◆ **Provided text**:
⟨

‘Fifty shades of fascinating’ barely begins to cover it.
The high-definition, multi-angle level of interest – not to mention raw controversy – surrounding master director Ridley Scott‘s latest movie has baited a hook that’s been hard to look away from.
The on-screen goings on are crazy-interesting for starters. This film depicts the real-life kidnapping back in 1973 of the 16-year-old grandson of billionaire oil tycoon Jean Paul Getty, who only seven years previously, had been named as the world’s richest man. More on that later.
The other aspect to this film bumping up its interest factor are the off-screen events surrounding the unprecedented recasting of one of the film’s major supporting characters. In case you missed it, just seven weeks ago the film’s producers made the decision to recast the role played by Kevin Spacey after the actor became the subject of a slew of historical sexual harassment claims from roughly a dozen independent and unconnected claimants.
This involved hiring another actor (88-year-old Canadian Christopher Plummer) to play Spacey’s role, requiring 22 scenes (400 shots) be filmed all over again. The crew is reported to have worked 18 hour days to complete the monumental feat which added $10 million to the film’s budget. Co stars Mark Wahlberg and Michelle Williams (ex partner of Heath Ledger) also agreed to come back to reshoot scenes together with Plummer.
Filmmakers have had to reshoot parts of films before – two examples that come to mind are when Paul Walker died during a break in filming for FAST & FURIOUS 7 and when Oliver Reed suffered a fatal heart attack during a break from filming GLADIATOR (another Ridley Scott movie) – but reshooting a film to the extent that Scott undertook for ALL THE MONEY IN THE WORLD under the circumstances that prompted it and within such an insanely small timeframe, has never been done before.

⟩

◆ **Task instructions**: According to the film article, how many scenes had to be filmed all over again once Christopher Plummer was hired to play Spacey's role?

◆ **Records supplied**:
⟨

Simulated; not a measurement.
{"formula": "LiBaAs", "space_group": "P-6m2", "property": "point defect", "of": {"defect": "Li on Ba's site"}, "method": {"name": "r²SCAN+rVV10 supercell at one k-point, searched from several starting structures in PBEsol, corrected for its size, and set against HSE06's band edges", "program": "VASP 6.6.1, with our DFT code for the band edges and the permittivity, and pydefect 0.10.1 for the correction"}, "notes": ["Charges from +3 to −1 were calculated, in a supercell of 48 atoms whose images lie 11.9 Å apart. There, at one mean-value k-point, away from Γ, VASP relaxed 20 defect structures with PBEsol, and then, with r²SCAN+rVV10, the best at each charge that the defect held. A relaxation stops, often at its first step in the second functional, once it is predicted to gain under 4 meV more in the first or 8 meV in the second, and that gain is counted. One that runs out of steps may have up to 50 meV left. The size correction (after Kumagai and Oba) uses a static permittivity of 14 to 31 by axis.", "Only the nearest neighbours are listed, so longer bonds may be left out.", "The remaining notes are on the crystal's structure and ground state.", "A real form can lie above another if it is made at high pressure or temperature. DFT can also misrank two forms, as r²SCAN puts rutile above anatase, and hcp Co above bcc."], "caution": "Some of these results are doubtful; see the notes after them.", "structure": {"cell": {"a": 4.506, "c": 4.571}, "sites": [["Li", "1a", 0, 0, 0], ["Ba", "1d", "1/3", "2/3", 0.5], ["As", "1e", "2/3", "1/3", 0]], "relaxed_in": "r²SCAN+rVV10", "starting_structure": "a calculated one from the Materials Project"}, "values": {"host_band_gap_eV": 1.22, "stable_charges": [0, -1], "transition_levels": [{"charges": "0/-1", "above_valence_band_eV": 0.01, "below_conduction_band_eV": 1.21, "kind": "shallow acceptor"}], "formation_energy_with_fermi_level_at_valence_band_top_eV": {"+3": 2.35, "0": 2.2, "-1": 2.21}, "formation_energy_with_fermi_level_in_mid_gap_eV": 1.6, "growth_for_these_energies": {"favours_the_defect": "most", "chemical_potentials_from_elements_at_0_K_eV": {"Li": -0.67, "Ba": -1.29}, "in_equilibrium_with": ["solid Li₄BaAs₂ from OQMD", "solid Ba₅As₄ (structure by analogy)"]}, "opposite_growth": {"chemical_potentials_from_elements_at_0_K_eV": {"Li": -0.08, "Ba": -0.12}, "in_equilibrium_with": ["solid Li₄BaAs₂ from OQMD", "solid Ba₅As₃ from the Materials Project"], "adds_to_formation_energy_eV": 0.59}}, "ground_state": {"method": "r²SCAN+rVV10", "program": "our DFT code", "energy_above_hull_meV_per_atom": 44, "magnetic_order": "none"}, "notes_on_the_results": {"notes": ["Aligned by the mean electrostatic potential, HSE06's valence-band top lies 0.24 eV below r²SCAN+rVV10's, and its conduction-band bottom 0.09 eV above r²SCAN+rVV10's, whose gap is 0.89 eV with the supercell's settings. Unless it is said below, a deep level stays put while those edges move, so its depth changes by that edge's shift.", "The level (0/−1) is shallow: no deeper state of its hole was found by a search that began in PBEsol, and a hydrogen-like model with a calculated band mass of 0.25 free-electron masses binds it by roughly 0.01 eV. No positive state was found to be stable in the gap (though the crossing (+3/−1) lies only 0.04 eV inside the valence band).", "At a charge of −1, it has 4 As at 3.08 to 3.73 Å, 6 Li at 3.18 to 3.65 Å and 6 Ba at 4.06 to 4.55 Å, where Ba had 6 Li at 3.46 Å, 6 As at 3.46 Å and 8 Ba at 4.51 to 4.57 Å (of which 2 Ba are now 4.87 to 4.90 Å away and 2 As are now 3.79 Å away), and lies 0.5 Å off the site.", "At a charge of +3 it or the atoms near it can rearrange, but the best such structure that was found misses being stable by 0.15 eV where it comes nearest: it has 4 As at 2.49 to 2.78 Å, 4 Li at 2.51 to 2.77 Å and 3 Ba at 3.08 to 4.68 Å, where Ba had 6 Li at 3.46 Å, 6 As at 3.46 Å and 8 Ba at 4.51 to 4.57 Å (of which 2 Li are now 4.55 to 4.78 Å away, 5 Ba are now 4.74 to 6.18 Å away and 2 As are now 4.94 Å away), and lies 1.7 Å off the site, and one As atom has moved 4.0 Å off its site, and two As have formed a bond of 2.48 Å.", "With the Fermi level at the valence-band top, the formation energy is 2.59 eV at a charge of +2 and 2.53 eV at +1. By these runs those charges are never stable, and in a larger cell the defect may not keep them.", "The remaining notes are on the crystal's structure and ground state.", "The crystal lies 44 meV per atom above another structure of this formula, one built by analogy with a form of LiBaP, in space group P6_3/mmc.", "At its size, the gap in r²SCAN+rVV10 is typically 20 to 40% too narrow, by our tests, and can be under half the real one."], "on_the_method": {"known_error": "This sort of defect wasn't checked systematically, but donors' levels deeper than 0.1 eV were 0.4 eV from measured ones on average, and anion vacancies' 0.6 eV; formation energies were 0.5 eV off for Schottky and Frenkel pairs, nearly all in halides, and a like calculation of neutral oxygen vacancies was 0.8 eV off."}}, "run_times": {"this_property": ["Our DFT code, r²SCAN single point, 2 runs (3 atoms): 7 s (5×5×5 k-mesh) and 7 s (8×8×8 k-mesh) on 4 vCPUs (AMD EPYC).", "Our DFT code, r²SCAN single point with band energies, 2 runs (3 atoms, 7×7×7 k-mesh): 7 s (bands at 3 k-points) and 11 s (bands at 133 k-points) on 4 vCPUs (AMD EPYC).", "Our DFT code, HSE06 single point with band energies (3 atoms, 6×6×6 k-mesh, bands at 1 k-point): 21 s on 16 vCPUs (AMD EPYC).", "Our DFT code, r²SCAN single point with band energies (3 atoms, 7×7×7 k-mesh, bands at 4 k-points): 8 s on 4 vCPUs (Intel Xeon).", "Our DFT code, r²SCAN DFPT Γ-point phonons, permittivity and Born charges with their ground state (3 atoms, 7×7×7 k-mesh, further k-points of its own for the field's response): 59 s on 4 vCPUs (Intel Xeon).", "pydefect, finite-size charge corrections, 24 runs: 2 to 3 s each on 4 vCPUs (AMD EPYC), summing to 54 s.", "Its runs, timed or not, include those on the perfect crystal, and any on an element, but not those behind its hull of competing phases."]}}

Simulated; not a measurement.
{"formula": "La2Pd6Si", "space_group": "R-3m", "property": "relaxed structure and formation energy", "method": {"name": "r²SCAN", "program": "dft", "known_error": "On alloys and other crystals with few anions or none in our tests, it missed measured formation enthalpies by 0.05 eV per atom and volumes by 1.5% on average. Its competing phases and elements may have used any of our builds. Put on one zero, their energies agreed within 0.13 meV per atom in nine of ten, but about one magnetic run in fifty ended in another state."}, "notes": ["A learned potential took the relaxation's first steps, and DFT finished it. No distortion of lower symmetry was looked for, except any that an order of spins or orbitals brings, so the crystal may be unstable against one.", "The hull is built from a list of measured and predicted phases of these elements, in the same method. Most of those were relaxed by a learned potential and then loosely by DFT, which in a few left the potential's cell as it was.", "In our tests the cohesive energies of 22 transition metals missed by 0.4 eV per atom on average, and a compound carries its elements' errors in proportion.", "The states at the Fermi level are averaged over about 0.1 eV.", "The formation energy is relative to double hcp La, fcc Pd (ferromagnetic in r²SCAN, unlike the real metal; the moments lower that metal by about 10 meV per Pd atom) and diamond Si."], "caution": "Some of these results are doubtful; see the notes after them.", "structure": {"cell": {"a": 5.809, "c": 17.262}, "sites": [["La", "6c", 0, 0, 0.2656], ["Pd", "18h", 0.1633, 0.8367, 0.5664], ["Si", "3a", 0, 0, 0]], "relaxed_in": "r²SCAN", "before_relaxation": {"source": "a guess, made by putting other elements into another crystal's structure, and relaxing or resizing it with learned potentials", "space_group": "R-3m", "cell": {"a": 5.827, "c": 17.188}, "sites": [["La", "6c", 0, 0, 0.2656], ["Pd", "18h", 0.1635, 0.8365, 0.567], ["Si", "3a", 0, 0, 0]]}}, "values": {"formation_energy_eV_per_atom": -0.899, "energy_above_hull_meV_per_atom": 0, "cohesive_energy_eV_per_atom": 5.02, "band_gap_eV": 0.0, "states_at_fermi_level_per_eV_per_atom": 0.39, "unenhanced_sommerfeld_coefficient_mJ_per_K2_per_mol_of_atoms": 0.92, "density_g_per_cm3": 9.33, "volume_Å3_per_atom": 18.69, "magnetic_order": "none", "dimensions_of_bonding": 3, "is_polar": false, "nearest_neighbours_Å": {"Pd–Si": 2.43, "La–Pd": 2.96}, "neighbours": {"La": "12 Pd (6 at 2.96 and 6 at 3.33 Å)", "Pd": "1 Si at 2.43 Å, 6 Pd (2 at 2.82, 2 at 2.85 and 2 at 2.96 Å) and 4 La (2 at 2.96 and 2 at 3.33 Å)", "Si": "6 Pd at 2.43 Å"}, "shortest_distances_of_other_pairs_Å": {"La–Si": 3.55}, "lowest_mixture_of_other_formulas": [{"formula": "La4Pd12Si", "space_group": "Im-3m", "share_of_atoms": 0.63, "formation_energy_eV_per_atom": -0.882, "structure_is_by_analogy": true}, {"formula": "LaPd3Si", "space_group": "P4mm", "share_of_atoms": 0.37, "formation_energy_eV_per_atom": -0.915, "structure_is_by_analogy": true}], "energy_above_that_mixture_meV_per_atom": -5}, "notes_on_the_results": {"notes": ["Learned potentials relaxed some other structures of this formula and put them higher, and DFT didn't calculate them, so one may still be lower. The nearest is in space group Immm, and is estimated to lie about 20 meV per atom higher.", "The relaxed crystal is itself among the listed phases, one built by analogy with a form of La₂Pd₆Be.", "No lower state came from starting with parallel spins."]}, "run_times": {"relaxation_and_ground_state": ["The learned potential PET-MAD, first guess at the structure, which DFT may not use (9 atoms): 8 s on 4 vCPUs (AMD EPYC).", "r²SCAN single point, 5 runs (9 atoms): from 7 s (200 k-points, light settings) to 18 s (675 k-points) on 4 vCPUs (AMD EPYC), summing to 59 s.", "r²SCAN relaxation (9 atoms, 245 k-points, 4 steps): 8 s on 16 vCPUs (AMD EPYC).", "r²SCAN single point with band energies (9 atoms, 320 k-points, bands at 165 k-points): 12 s on 16 vCPUs (AMD EPYC).", "Together these used 9.8 vCPU-minutes."]}}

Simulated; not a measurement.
{"formula": "Ca3Au9Sn2", "space_group": "Immm", "property": "optical response and colour of a metal", "method": {"name": "r²SCAN", "program": "dft", "known_error": "In our tests on 21 metals, its reflectance near 633 nm missed the measured one by 4 percentage points in the median, but by 19 to 28 in copper, TiN and AuAl₂, and in an earlier test by 38 in VN."}, "notes": ["The spectrum is that of independent particles, without local fields or spin–orbit coupling. The free electrons' damping isn't calculated, but taken as 0.1 eV. The transitions between bands are smeared by 0.1 eV, and their lifetimes, which would smooth peaks and dips, are left out.", "A reflectance is a flat surface's at normal incidence, and the colour is that of its mirror reflection in daylight. They and ε are means over polarisations. The film is free-standing and has that mean ε, and the sunlight is AM1.5G. The sphere is far smaller than the wavelength, and a value for a range is a mean over photon energy.", "r²SCAN puts the filled d bands of Au too high, so any transitions from them begin too low, in a true metal by some tenths of an eV.", "The lowest plasmon is taken as the first energy at which ε₁ rises through zero with an ε₂ under 2, or under 5 if that zero is sharp. The strongest peak of energy loss can lie far higher. Over 8 eV ε₁ often grazes zero, so the plasmon can be many eV wide, and another zero could have counted. Its energy hasn't been tested against measurement."], "values": {"unscreened_plasma_energy_of_free_electrons_eV": 4.3, "least_unscreened_plasma_energy_over_polarisations_eV": 3.74, "polarisation_of_plasmon_and_onset": "along a", "lowest_plasmon_eV": 11.28, "interband_onset_eV": null, "reflectance_percent": {"450 nm": 62, "550 nm": 68, "633 nm": 70, "650 nm": 71}, "permittivity_at_633_nm": {"ε1": -14, "ε2": 15}, "interband_ε2": {"0.5 eV": 96, "0.75 eV": 71, "1 eV": 47, "1.25 eV": 32, "1.5 eV": 25, "2 eV": 14, "3 eV": 6.1, "5 eV": 5.6}, "plasmonic_quality_−ε1/ε2_at_633_nm": 0.9, "colour_CIELAB": {"L*": 86, "a*": 0, "b*": 5, "C*": 5}, "sunlight_absorbed_by_an_opaque_piece_percent": 30, "daylight_through_a_10_nm_film_percent": 30, "width_of_hyperbolic_range_eV": 0.0, "absorption_of_a_small_sphere_in_water_um2_per_um3": {"400 to 700 nm": 25, "700 to 1350 nm": 3.8}, "mean_interband_ε2_from_800_to_2500_nm": 51}, "structure": {"cell": {"a": 4.322, "b": 10.451, "c": 13.494}, "sites": [["Ca", "2a", 0, 0, 0], ["Ca", "4i", 0, 0, 0.2891], ["Au", "2d", 0.5, 0, 0.5], ["Au", "8l", 0, 0.2973, 0.1464], ["Au", "8l", 0, 0.3721, 0.3485], ["Sn", "4h", 0, 0.1886, 0.5]], "relaxed_in": "r²SCAN", "starting_structure": "a calculated one from the Alexandria database"}, "ground_state": {"method": "r²SCAN", "program": "dft", "energy_above_hull_meV_per_atom": 40, "magnetic_order": "none"}, "notes_on_the_results": {"notes": ["The free electrons' plasma energy is 4.30 eV (5.1 along a, 3.7 along b and 4.0 along c). The plasmon is given for light polarised along a, where the crystal conducts best. That polarisation's ε₁ first rises through zero at 4.51 eV, but with an ε₂ of 4.9 that is too damped to count as a plasmon. With such a loss a zero counts only if its width is under a fifth of its energy, and this one's width is more than that energy. The lowest zero that is sharp, or has little loss, is the plasmon at 11.28 eV.", "For light polarised along a, the ε₂ of the transitions between bands is already over 1 at 0.3 eV, the lowest energy that is looked at, so no onset is given. A clear window, in which it stays under 1 just above the plasmon, is looked for only where the plasmon lies under 5 eV.", "At 633 nm, depending on the polarisation, it reflects 66% along a, 75% along b and 71% along c, a contrast of 9 points.", "The absorption of a small sphere of it in water has no strong, clear peak between 0.5 and 5 eV, but rises to 80 μm² per μm³ by 5 eV. The sphere's plasmon needs ε₁ near −3.5 and a small ε₂.", "From 4.17 eV to 4.91 eV, ε₁ is negative for one polarisation and positive for another. But to count as hyperbolic it has to be larger in size than ε₂ in both, and no such range is 0.05 eV wide. Within that stretch it comes nearest at 4.40 eV, where ε is −0.28 + 4.9i along a, 0.57 + 5.9i along b and −1.2 + 6.6i along c."]}, "run_times": {"this_property": ["r²SCAN single point with independent-particle optics (14 atoms, 288 k-points, 144-point k-mesh for the optics, 219 bands, k·p interpolation between the k-points): 73 s on 16 vCPUs (AMD EPYC)."]}}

⟩

◆ **Result below**: 22 scenes (400 shots) had to be filmed all over again.